REQUIREMENT — Which two kinds of example does the blog post on distortional strain say it will use to explain the concept, and in what order?

Distortional strain (a component of strain that also includes solid body rotation and translation) is a basic concept of structural geology that should be understood by all geologists if they want to eliminate costly mistakes in mineral exploration and mining. I would estimate that most geological modelling and interpretation blunders made in the mineral industry are due to the ignorance of basic structural concepts by geologists and software makers.
Accurate geological modelling is not possible without incorporating structural knowledge. If you lack basic structural geological understanding, then I wish you the best of luck!
Most geologists are simply not familiar with identifying and reading the meaning of strain from rocks. In this blog post, I'll explain the concept of distortional 3D strain by using a non-geological example, and then a geological example.
Is this strained?

GIVEN INFORMATION —
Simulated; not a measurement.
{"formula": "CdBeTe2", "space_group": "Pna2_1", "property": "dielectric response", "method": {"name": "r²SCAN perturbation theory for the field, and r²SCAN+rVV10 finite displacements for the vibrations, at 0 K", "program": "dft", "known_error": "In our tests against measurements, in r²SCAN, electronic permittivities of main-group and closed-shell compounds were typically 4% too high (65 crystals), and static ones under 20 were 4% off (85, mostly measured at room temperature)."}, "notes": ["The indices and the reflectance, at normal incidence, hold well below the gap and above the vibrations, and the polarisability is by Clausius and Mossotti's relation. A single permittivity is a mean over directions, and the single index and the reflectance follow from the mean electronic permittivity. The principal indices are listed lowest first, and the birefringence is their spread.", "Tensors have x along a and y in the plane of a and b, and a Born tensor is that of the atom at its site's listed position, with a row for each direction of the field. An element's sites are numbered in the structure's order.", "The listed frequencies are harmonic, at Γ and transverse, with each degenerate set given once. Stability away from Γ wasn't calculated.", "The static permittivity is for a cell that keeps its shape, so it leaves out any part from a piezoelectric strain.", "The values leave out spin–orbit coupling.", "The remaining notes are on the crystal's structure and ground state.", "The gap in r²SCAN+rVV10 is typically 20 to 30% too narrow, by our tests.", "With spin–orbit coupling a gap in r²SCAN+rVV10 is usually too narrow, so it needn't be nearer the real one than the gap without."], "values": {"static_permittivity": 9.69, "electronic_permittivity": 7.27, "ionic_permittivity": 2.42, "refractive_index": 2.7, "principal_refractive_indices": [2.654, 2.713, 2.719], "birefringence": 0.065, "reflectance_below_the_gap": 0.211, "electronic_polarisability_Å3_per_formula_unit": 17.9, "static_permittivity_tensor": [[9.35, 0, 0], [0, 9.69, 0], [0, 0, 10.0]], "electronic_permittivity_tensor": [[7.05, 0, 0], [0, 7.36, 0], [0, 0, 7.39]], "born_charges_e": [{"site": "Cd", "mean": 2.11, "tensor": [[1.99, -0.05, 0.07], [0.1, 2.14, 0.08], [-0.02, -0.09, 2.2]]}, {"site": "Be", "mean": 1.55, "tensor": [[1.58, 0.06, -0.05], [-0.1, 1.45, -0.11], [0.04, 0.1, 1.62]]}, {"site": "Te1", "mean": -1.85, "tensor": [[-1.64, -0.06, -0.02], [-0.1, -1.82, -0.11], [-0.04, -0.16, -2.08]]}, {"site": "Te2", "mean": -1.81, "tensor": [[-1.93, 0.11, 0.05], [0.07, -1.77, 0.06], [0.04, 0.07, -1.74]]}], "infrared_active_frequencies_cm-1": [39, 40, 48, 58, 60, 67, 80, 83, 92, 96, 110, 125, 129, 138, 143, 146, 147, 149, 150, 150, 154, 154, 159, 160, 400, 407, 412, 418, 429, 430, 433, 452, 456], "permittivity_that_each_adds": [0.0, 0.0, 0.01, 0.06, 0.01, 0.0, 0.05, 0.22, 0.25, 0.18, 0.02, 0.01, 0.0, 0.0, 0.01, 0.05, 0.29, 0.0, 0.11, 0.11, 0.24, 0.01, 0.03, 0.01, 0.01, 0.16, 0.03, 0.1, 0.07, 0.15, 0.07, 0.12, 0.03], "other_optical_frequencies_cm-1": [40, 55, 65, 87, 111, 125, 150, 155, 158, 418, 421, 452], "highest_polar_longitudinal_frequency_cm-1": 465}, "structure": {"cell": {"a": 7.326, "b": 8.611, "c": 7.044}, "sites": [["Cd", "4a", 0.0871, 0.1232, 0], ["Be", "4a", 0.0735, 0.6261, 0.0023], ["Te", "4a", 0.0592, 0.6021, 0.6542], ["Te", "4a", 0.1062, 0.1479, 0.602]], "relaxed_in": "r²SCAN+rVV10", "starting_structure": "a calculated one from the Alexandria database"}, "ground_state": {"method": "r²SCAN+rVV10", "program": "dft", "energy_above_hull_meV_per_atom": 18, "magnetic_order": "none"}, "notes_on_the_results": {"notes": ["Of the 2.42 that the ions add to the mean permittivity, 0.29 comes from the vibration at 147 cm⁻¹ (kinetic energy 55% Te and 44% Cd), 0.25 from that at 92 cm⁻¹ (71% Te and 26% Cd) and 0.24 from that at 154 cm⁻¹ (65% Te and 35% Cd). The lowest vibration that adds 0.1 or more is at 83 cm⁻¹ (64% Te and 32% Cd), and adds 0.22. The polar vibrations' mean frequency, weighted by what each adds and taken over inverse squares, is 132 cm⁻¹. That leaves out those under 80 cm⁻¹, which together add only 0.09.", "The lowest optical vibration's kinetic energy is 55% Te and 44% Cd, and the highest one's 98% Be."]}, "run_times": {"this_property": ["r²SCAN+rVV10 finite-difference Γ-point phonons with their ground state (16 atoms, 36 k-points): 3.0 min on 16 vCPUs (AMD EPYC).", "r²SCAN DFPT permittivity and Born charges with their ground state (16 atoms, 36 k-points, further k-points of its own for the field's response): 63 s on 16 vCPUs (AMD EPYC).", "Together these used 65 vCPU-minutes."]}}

RESULT — A non-geological example, and then a geological example.